Tyler Durden Sat, 11/15/2025 - 21:00

Epstein Backfire Intensifies: He Was Live-Texting With House Democrat During 2019 'Get Trump' Hearing

Zero Hedge -

Epstein Backfire Intensifies: He Was Live-Texting With House Democrat During 2019 'Get Trump' Hearing

What a week in Epstein news... 

After Democrats dumped a new trove of emails to try and show that President Trump was much better friends with the dead sex offender than he let on, we've learned a few things

1. Trump was clearly pals with Epstein for a while. We've seen endless pictures of them hanging out. 

2. They had a serious falling out, as evidence (in the new emails) by... 

3. Epstein was helping Democrats with their efforts to hurt Trump with dirt, which we now learn extended to...

4. Texting with Del. Stacey Plaskett (D-Virgin Islands) during a 2019 congressional hearing with Michael Cohen...

Plaskett, for those who didn't know, previously served in the Virgin Islands government - helping to give Epstein tax benefits, and worked for Epstein's fixer on the island before she was elected to Congress.

Del. Stacey Plaskett (D-Virgin Islands) attends a March 2019 House hearing. (Tom Williams/CQ-Roll Call/Getty Images)

As the Washington Post notes:  

In the texts, Epstein appeared to be watching the February 2019 hearing in real time and at one point informed Plaskett — whose name is redacted from the documents — that Cohen had brought up former Trump executive assistant Rhona Graff in his testimony. At the time, Cohen was testifying before the House Oversight Committee against his former boss, alleging that Trump was racist, manipulated financial records and directed hush money payments to cover up his extramarital affairs — allegations Trump denied.

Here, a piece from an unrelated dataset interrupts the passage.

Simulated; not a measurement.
{"formula": "C8H12Cl2N4Zn", "space_group": "P-1", "property": "electric field gradients and quadrupole couplings", "method": {"name": "r²SCAN+rVV10", "program": "dft", "known_error": "In our tests on 74 crystals, 83 quadrupole couplings of various elements lay typically 10% from the measured ones, and within 25% four times in five, though small ones can be far off."}, "notes": ["The gradients are for atoms at rest. Vzz is the tensor's principal value of largest size. A coupling is the size of eQVzz/h, for the isotope's tabulated quadrupole moment Q (Stone, IAEA, INDC(NDS)-0833, 2021). A site's number counts its element's sites in the structure's order.", "Our tests had no ²H, and no ¹⁴N in a molecule. Where water or a CH₃, NH₃ or NH₄ group turns, a measured coupling is an average, and can be far smaller.", "The remaining notes are on the crystal's structure and ground state.", "In a crystal of molecules, the gap in r²SCAN+rVV10 was typically 35 to 45% narrower than by G₀W₀ in our tests."], "values": {"sites": {"Zn": {"Vzz_1e21_V_per_m2": 5.12, "asymmetry": 0.34, "isotope": "67Zn", "quadrupole_coupling_size_MHz": 15.1, "highest_NQR_line_MHz": 4.44}, "C1": {"Vzz_1e21_V_per_m2": 3.59, "asymmetry": 0.13}, "C2": {"Vzz_1e21_V_per_m2": 1.01, "asymmetry": 0.69}, "C3": {"Vzz_1e21_V_per_m2": 2.43, "asymmetry": 0.79}, "C4": {"Vzz_1e21_V_per_m2": 3.18, "asymmetry": 0.7}, "C5": {"Vzz_1e21_V_per_m2": 2.66, "asymmetry": 0.22}, "C6": {"Vzz_1e21_V_per_m2": 3.38, "asymmetry": 0.6}, "C7": {"Vzz_1e21_V_per_m2": 3.58, "asymmetry": 0.59}, "C8": {"Vzz_1e21_V_per_m2": 2.68, "asymmetry": 0.37}, "N1": {"Vzz_1e21_V_per_m2": -7.13, "asymmetry": 0.09, "isotope": "14N", "quadrupole_coupling_size_MHz": 3.52, "highest_NQR_line_MHz": 2.72}, "N2": {"Vzz_1e21_V_per_m2": -8.36, "asymmetry": 0.4, "isotope": "14N", "quadrupole_coupling_size_MHz": 4.13, "highest_NQR_line_MHz": 3.51}, "N3": {"Vzz_1e21_V_per_m2": -6.75, "asymmetry": 0.33, "isotope": "14N", "quadrupole_coupling_size_MHz": 3.34, "highest_NQR_line_MHz": 2.78}, "N4": {"Vzz_1e21_V_per_m2": -10.6, "asymmetry": 0.48, "isotope": "14N", "quadrupole_coupling_size_MHz": 5.26, "highest_NQR_line_MHz": 4.58}, "H1": {"Vzz_1e21_V_per_m2": 2.71, "asymmetry": 0.04, "isotope": "2H", "quadrupole_coupling_size_MHz": 0.188, "highest_NQR_line_MHz": 0.143}, "H2": {"Vzz_1e21_V_per_m2": 2.66, "asymmetry": 0.05, "isotope": "2H", "quadrupole_coupling_size_MHz": 0.183, "highest_NQR_line_MHz": 0.14}, "H3": {"Vzz_1e21_V_per_m2": 2.77, "asymmetry": 0.05, "isotope": "2H", "quadrupole_coupling_size_MHz": 0.191, "highest_NQR_line_MHz": 0.146}, "H4": {"Vzz_1e21_V_per_m2": 2.68, "asymmetry": 0.05, "isotope": "2H", "quadrupole_coupling_size_MHz": 0.185, "highest_NQR_line_MHz": 0.141}, "H5": {"Vzz_1e21_V_per_m2": 2.65, "asymmetry": 0.07, "isotope": "2H", "quadrupole_coupling_size_MHz": 0.183, "highest_NQR_line_MHz": 0.14}, "H6": {"Vzz_1e21_V_per_m2": 3.41, "asymmetry": 0.1, "isotope": "2H", "quadrupole_coupling_size_MHz": 0.235, "highest_NQR_line_MHz": 0.183}, "H7": {"Vzz_1e21_V_per_m2": 2.7, "asymmetry": 0.02, "isotope": "2H", "quadrupole_coupling_size_MHz": 0.187, "highest_NQR_line_MHz": 0.141}, "H8": {"Vzz_1e21_V_per_m2": 2.61, "asymmetry": 0.08, "isotope": "2H", "quadrupole_coupling_size_MHz": 0.181, "highest_NQR_line_MHz": 0.139}, "H9": {"Vzz_1e21_V_per_m2": 2.68, "asymmetry": 0.07, "isotope": "2H", "quadrupole_coupling_size_MHz": 0.185, "highest_NQR_line_MHz": 0.142}, "H10": {"Vzz_1e21_V_per_m2": 2.6, "asymmetry": 0.04, "isotope": "2H", "quadrupole_coupling_size_MHz": 0.18, "highest_NQR_line_MHz": 0.137}, "H11": {"Vzz_1e21_V_per_m2": 3.45, "asymmetry": 0.08, "isotope": "2H", "quadrupole_coupling_size_MHz": 0.238, "highest_NQR_line_MHz": 0.184}, "H12": {"Vzz_1e21_V_per_m2": 2.67, "asymmetry": 0.06, "isotope": "2H", "quadrupole_coupling_size_MHz": 0.185, "highest_NQR_line_MHz": 0.141}, "Cl1": {"Vzz_1e21_V_per_m2": 8.89, "asymmetry": 0.18, "Vzz_axis": "towards a neighbouring Zn", "isotope": "35Cl", "quadrupole_coupling_size_MHz": 17.6, "highest_NQR_line_MHz": 8.83}, "Cl2": {"Vzz_1e21_V_per_m2": 8.86, "asymmetry": 0.13, "Vzz_axis": "towards a neighbouring Zn", "isotope": "35Cl", "quadrupole_coupling_size_MHz": 17.5, "highest_NQR_line_MHz": 8.78}}}, "structure": {"cell": {"a": 6.874, "b": 8.867, "c": 9.891, "alpha": 70.19, "beta": 75.08, "gamma": 84.02}, "sites": [["Zn", "2i", 0.1809, 0.3708, 0.1721], ["C", "2i", 0.0609, 0.9234, 0.7014], ["C", "2i", 0.1519, 0.0768, 0.6813], ["C", "2i", 0.1491, 0.8323, 0.5981], ["C", "2i", 0.1663, 0.5934, 0.5543], ["C", "2i", 0.191, 0.0813, 0.0775], ["C", "2i", 0.2904, 0.8944, 0.465], ["C", "2i", 0.3068, 0.6573, 0.421], ["C", "2i", 0.3811, 0.1776, 0.9929], ["N", "2i", 0.0876, 0.1441, 0.1946], ["N", "2i", 0.0859, 0.6817, 0.6401], ["N", "2i", 0.3318, 0.3496, 0.9646], ["N", "2i", 0.3664, 0.8082, 0.3755], ["H", "2i", 0.0522, 0.1458, 0.7446], ["H", "2i", 0.0909, 0.0967, 0.0035], ["H", "2i", 0.1172, 0.4703, 0.593], ["H", "2i", 0.1944, 0.1509, 0.5651], ["H", "2i", 0.2277, 0.9535, 0.1197], ["H", "2i", 0.2363, 0.3873, 0.8956], ["H", "2i", 0.2922, 0.0505, 0.719], ["H", "2i", 0.342, 1.0168, 0.4279], ["H", "2i", 0.3693, 0.5842, 0.3509], ["H", "2i", 0.4462, 0.1501, 0.8906], ["H", "2i", 0.4583, 0.4162, 0.9153], ["H", "2i", 0.4925, 0.1474, 0.0598], ["Cl", "2i", 0.1284, 0.6431, 0.1077], ["Cl", "2i", 0.4313, 0.3123, 0.2975]], "relaxed_in": "r²SCAN+rVV10", "starting_structure": "a measured one from the Crystallography Open Database"}, "ground_state": {"method": "r²SCAN+rVV10", "program": "dft", "energy_above_hull_meV_per_atom": 189, "magnetic_order": "none"}, "notes_on_the_results": {"notes": ["By Löwdin's projections, Cl1's p orbital along the axis of Vzz holds 1.82 electrons, and the two across it 1.95 each on average; Cl2's p orbital along the axis of Vzz holds 1.84 electrons, and the two across it 1.94 each on average. These counts move charge from anions to cations, so they compare only between sites with like neighbours, and to about 0.03 electron. In our tests an imbalance of under 0.2 electron followed the gradient poorly.", "The remaining notes are on the crystal's structure and ground state.", "Its volume ends 6% smaller than in the measured structure from which it began. The calculation leaves out thermal and zero-point expansion."]}, "run_times": {"this_property": ["r²SCAN+rVV10 single point with electric field gradients (54 atoms, 80 k-points): 38 s on 16 vCPUs (Intel Xeon).", "r²SCAN+rVV10 single point (54 atoms, 80 k-points): 21 s on 16 vCPUs (AMD EPYC).", "Together these used 16 vCPU-minutes."]}}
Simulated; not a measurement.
{"formula": "Tl2TcBr5Cl", "space_group": "I4mm", "property": "magnetocrystalline anisotropy and orbital moments", "method": {"name": "r²SCAN with spin–orbit coupling, by second variation with a local stand-in for r²SCAN's exchange–correlation kernel in the spins' response", "program": "dft", "known_error": "On insulators with first-row d³ or high-spin d⁵ ions in our tests, it missed the measured anisotropy by up to 0.35 meV per magnetic atom."}, "notes": ["In the calculated order, spins are opposed in all of the Tc–Tc pairs at 7.15 Å and in none at 7.24 Å. The real crystal's pattern can be another.", "Orbital moments are means over a site's atoms, within atomic spheres, in second variation, and positive where parallel to the atom's spin.", "With 4d and 5d ions we have set three insulators against measurements, whose sizes are uncertain by a factor of two or three. For SrRu₂O₆ and NaOsO₃ r²SCAN gave the measured easy axis, but a smaller size, by up to about five times, or fifteen with canting left out. For (NH₄)₂ReF₆, with rubidium standing in for its ammonium, it gave about twice the size that a powder's susceptibility suggests, and the other sign.", "The finest k-mesh has 256 points, with 277 empty bands and a smearing of 0.05 eV.", "The anisotropy is for 0 K, and includes the dipolar energy. We haven't tested the orbital moments against measurements.", "An element's sites are numbered as they come in the structure.", "The remaining notes are on the crystal's structure and ground state.", "Without a U, the gap in r²SCAN+rVV10 of a compound with moments on an open d shell can be several times too narrow.", "r²SCAN+rVV10 can choose the wrong magnetic order, or give one to a crystal that really has none."], "caution": "Some of these results are doubtful; see the notes after them.", "values": {"anisotropy_constant_MJ_per_m3": 0.29, "anisotropy_energy_meV_per_magnetic_atom": 0.48, "easy_axis": "c", "direction_is_clear_of_the_known_error": true, "orbital_moments_μB": {"spins along c": {"Tc": 0.013, "Br1": 0.003, "Cl": 0.0}, "spins along a": {"Tc": -0.001, "Br1": 0.002, "Cl": 0.002}}}, "structure": {"cell": {"a": 7.239, "c": 9.978}, "sites": [["Tl", "4b", 0, 0.5, 0], ["Tc", "2a", 0, 0, 0.2525], ["Br", "2a", 0, 0, 0.0025], ["Br", "8c", 0.2451, 0.2451, 0.2505], ["Cl", "2a", 0, 0, 0.4886]], "relaxed_in": "r²SCAN+rVV10", "starting_structure": "a calculated one from the Alexandria database"}, "ground_state": {"method": "r²SCAN+rVV10", "program": "dft", "energy_above_hull_meV_per_atom": 2, "magnetic_order": "antiferromagnetic"}, "notes_on_the_results": {"notes": ["Spin–orbit coupling is added to the collinear state by second variation. In r²SCAN the spin moments within atomic spheres are Tc ±2.04, Br1 ±0.03, Cl ±0.05 μB. Without spin–orbit coupling, and on a rough k-mesh, the gap is about 1.6 eV.", "The easy axis is c. Spins at right angles to it, along a, cost 0.48 meV per magnetic atom more, so K = 0.294 MJ/m³.", "In meV per magnetic atom, the energy along a less that along c is made of +0.48 from spin–orbit coupling in second variation and +0.00 from the dipolar fields of every atom's moment, an anion's too (without a sample's shape). Half the change in each element's spin–orbit energy is Tl −0.03, Tc +0.13, Br +0.47, Cl −0.12. That splits what two elements cause together equally between them, and would add up to the first part if second order were exact.", "The DFT code's own check of how the spins respond is poor here, so second variation may be far off a self-consistent result."]}, "run_times": {"this_property": ["r²SCAN single point with force-theorem magnetic anisotropy (18 atoms, 32 k-points, spin-polarised): 7.7 min on 4 vCPUs (Intel Xeon).", "r²SCAN single point with force-theorem magnetic anisotropy (18 atoms, 32 k-points, 256-point k-mesh for the non-self-consistent bands, spin-polarised): 2.9 min on 16 vCPUs (AMD EPYC).", "pymatgen, Ewald sums of magnetic dipoles: 1 s on 4 vCPUs (Intel Xeon).", "Together these used 77 vCPU-minutes."]}}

The president said on social media that Cohen was “lying” before testimony began.

Cohen brought up RONA - keeper of the secrets,” Epstein texted, misspelling Graff’s first name.

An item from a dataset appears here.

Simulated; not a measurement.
{"material": "amorphous Si₅₈C₁₉H₁₆O₇ at 2.292 g/cm³", "nominal_atomic_percent": {"C": 19.0, "H": 16.0, "O": 7.0, "Si": 58.0}, "how_its_cells_were_made": "Learned potentials (NEPs) cooled 6 melts of about 113 atoms (starting temperature 2900 to 3400 K) at 6.5 to 28 K/ps, at the stated density. Of several coolings of each, the amorphous one of lowest energy was annealed by the learned potential PET-MAD. The amorphous ones were 5 from the NEP fitted to PBEsol. VASP, in r²SCAN+rVV10 without spin, then relaxed each glass's atoms at 0 K. Springs hindered gas molecules from forming while it was hot, and O from bonding to C or H. The density is an input. So fast a quench leaves far more dangling bonds than a real film has, and the composition may really crystallise or unmix.", "remarks": ["Some of these results are doubtful; see the notes after them."], "cells": 5, "density": {"method": "It's an input.", "g_per_cm3": 2.29}, "pressure": {"method": "The static pressure at that density, in r²SCAN+rVV10 by our DFT code.", "known_error": "It was within 1.5 GPa of VASP's in 19 films. It depends on the quench, and isn't a prediction of a deposited film's stress.", "gpa": -2.0}, "thermal_conductivity": {"method": "Calculated by the harmonic theory of Allen and Feldman, in r²SCAN+rVV10 without spin, by our plane-wave PAW DFT code. That relaxed each cell's atoms again at its volume, to 0.003 eV/Å, and found its force constants by perturbation theory, at 500 eV and the k-point (¼, ¼, ¼). They were interpolated to 4×4×4 wavevectors, with the long-ranged forces of the Born charges. Those forces are left out in cell 5, where the filled and empty levels at that k-point, which may be a defect's, lie within 0.5 eV, and the levels there are smeared by 0.05 eV. A mode's diffusivity sums its couplings to the others by the heat flux, and we gave that sum's delta function a Gaussian's standard deviation of 1.2 to 1.3 meV, which is four spacings of the lower half of the modes. The modes have Bose–Einstein statistics, and the structure is frozen at every temperature. Anharmonicity, the long free paths of sound waves, any electrons' heat and a film's interfaces are left out.", "known_error": "It failed its check, and can read far too low. For 17 films of silicon nitride, silicon and carbon at room temperature, it gave a median 0.7 of the measured value, and 0.4 to 1.0 for eight in ten. It told them apart no better than one constant does. Hydrogenated silicon came out at a third of the measured value, and a bulk diamond-like carbon at under a tenth. Three carbon films read 0.8 to 1.5 at room temperature, and 0.4 to 0.9 at 100 K.", "numerical_tests": "In tests on ten networks' cells, more k-points moved the value at 300 K by 1% or less, and the Born charges' forces by up to 3%. Twice the atoms raised silicon's by 11%. VASP's force constants, with our own sum, agreed within about 1% in one cell.", "cautions": ["Some of these results are doubtful; see the notes after them."], "at_300_k_w_per_m_k": 0.664, "its_standard_error_over_the_cells": 0.02, "by_cell_at_300_k_w_per_m_k": {"1": 0.714, "2": 0.657, "3": 0.628, "4": 0.681, "5": 0.641}, "thermal_diffusivity_at_300_k_mm2_per_s": 0.367, "by_temperature_w_per_m_k": {"100 K": 0.339, "150 K": 0.478, "200 K": 0.567, "250 K": 0.625, "300 K": 0.664, "400 K": 0.712, "500 K": 0.738, "600 K": 0.753}, "notes_on_the_results": {"cautions": ["In cells 1, 2, 3 and 4, halving or doubling the Gaussian changes the value at 100 K by 11 to 16%."]}}, "minimum_thermal_conductivity": {"method": "Cahill and Pohl's formula, for comparison, with the speeds of sound from Voigt's averages of VASP's r²SCAN+rVV10 elastic constants. For those a learned potential proposed how the ions follow a strain.", "known_error": "For 17 films, the value at 300 K was a median 0.75 of the measured one, and 0.55 to 1.5 for eight in ten. It told them apart no better than one constant does.", "longitudinal_and_transverse_speeds_km_per_s": [7.61, 4.62], "at_300_k_w_per_m_k": 1.3, "at_high_temperature_w_per_m_k": 1.6}, "thermodynamics": {"method": "Our harmonic sums over the same r²SCAN+rVV10 modes of our DFT code, at constant volume.", "known_error": "They weren't checked against measurements. They leave out anharmonicity, expansion, the glass transition and the configurational entropy.", "heat_capacity_j_per_g_k": {"100 K": 0.249, "150 K": 0.425, "200 K": 0.574, "250 K": 0.695, "300 K": 0.79, "400 K": 0.922, "500 K": 1.01, "600 K": 1.06}, "vibrational_entropy_at_300_k_j_per_k_and_mole_of_atoms": 13.6, "zero_point_energy_mev_per_atom": 104.0}, "vibrations": {"method": "Our sums over the same harmonic r²SCAN+rVV10 modes and Allen–Feldman diffusivities of our DFT code, with the cells pooled. A participation ratio is 1 where all atoms share a mode's energy equally.", "known_error": "They weren't checked against measurements. In four cells of various glasses, VASP's wavenumbers agreed within about 5 cm⁻¹ (root mean square). So small a cell describes the lowest band poorly, and overstates a localised mode's participation ratio.", "columns": ["per cent of the modes", "their mean diffusivity in mm²/s", "per cent of the conductivity at 300 K", "their mean participation ratio at Γ", "per cent of the infrared intensity at Γ, by the Born charges of cells 1, 2, 3 and 4"], "by_wavenumber_per_cm": {"0 to 200": [15.2, 0.71, 45.3, 0.33, 1.2], "200 to 400": [28.6, 0.398, 41.9, 0.38, 3.7], "400 to 600": [20.2, 0.153, 9.1, 0.23, 7.1], "600 to 800": [18.7, 0.083, 2.8, 0.13, 45.6], "800 to 1000": [10.7, 0.062, 0.8, 0.08, 30.7], "1000 to 1200": [1.2, 0.01, 0.0, 0.03, 3.0], "1200 to 1400": [0.1, 0.002, 0.0, 0.01, 0.2], "1400 to 1600": [0.2, 0.005, 0.0, 0.01, 1.4], "2000 to 2200": [3.8, 0.003, 0.0, 0.01, 5.9], "2200 to 2400": [1.2, 0.002, 0.0, 0.01, 1.2], "2800 to 3000": [0.1, 0.0, 0.0, 0.01, 0.0], "3000 to 3200": [0.1, 0.0, 0.0, 0.01, 0.0]}}, "dielectric_response": {"method": "Perturbation theory in r²SCAN+rVV10 by our DFT code, on a shifted 2×2×2 mesh, with the ions' part from the harmonic modes at Γ. One soft mode can dominate that part in a cell, so these are medians over cells 1, 2, 3 and 4.", "known_error": "These weren't checked against measurements, and defect levels in a quenched cell's gap can inflate them. In 16 cells the electronic constant was a median 7% above that of a method in VASP, and the static one 11%.", "electronic_dielectric_constant": 9.68, "static_dielectric_constant": 12.5, "mean_born_charges_e": {"C": -2.82, "H": -0.6, "O": -2.45, "Si": 1.39}}, "notes_on_the_results": {"remarks": ["1 of the 6 melts ended with crystallites or stacked layers, and is left out."]}, "run_times": ["r²SCAN+rVV10 relaxation, perturbation theory with a field and Allen–Feldman sums in our DFT code, 4 runs (112 to 114 atoms): 598 to 996 s each on 16 vCPUs (AMD EPYC).", "r²SCAN+rVV10 relaxation, perturbation theory and Allen–Feldman sums in our DFT code (114 atoms): 745 s on 16 vCPUs (AMD EPYC)."]}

“RONA??” Plaskett responded. “Quick I’m up next is that an acronym,” she added, suggesting she would question Cohen soon.

In response, Plaskett's office said: "During the hearing, Congresswoman Plaskett received texts from staff, constituents and the public at large offering advice, support and in some cases partisan vitriol, including from Epstein," adding "As a former prosecutor she welcomes information that helps her get at the truth and took on the GOP that was trying to bury the truth. The congresswoman has previously made clear her long record combating sexual assault and human trafficking, her disgust over Epstein’s deviant behavior and her support for his victims."

lol... lmao even. 

The emails reveal that Plaskett texted Epstein first before the meeting started that day...

The messages show that Plaskett texted Epstein before the hearing started that day, at 7:55 a.m. Eastern time, to tell him: “He’ll talk about his grades”

Epstein replied a minute later: “what privilege stands behind the none release of college transcripts?”

And that he may have influenced her questions: 

Hes opened the door to questions re who are the other henchmen at trump org,” Epstein texted Plaskett at 12:25 p.m.

“Yup. Very aware and waiting my turn,” she responded.

When Plaskett questioned Cohen during the hearing, she asked about Trump associates that he had mentioned previously.

“Are there other people that we should be meeting with?” Plaskett asked.

“So Allen Weisselberg is the chief financial officer in The Trump Organization,” Cohen began to reply.

“You’ve got to quickly give us as many names as you can so we can get to them,” Plaskett interjected. “Is Ms. Rhona, what is Ms. Rhona’s— …?”

“Rhona Graff is the — Mr. Trump’s executive assistant … She was — her office is directly next to his, and she’s involved in a lot that went on,” Cohen replied.

So Jeffrey Epstein was live-texting a Democrat lawmaker during a 'get Trump' hearing. Right...

All Trump has to do at this point, after apologizing to MTG and Thomas Massie (WTF) of course, is admit he was buddies with Epstein, say he didn't bang underage girls, and point to all the evidence Democrats just dropped that's blowing up in their faces.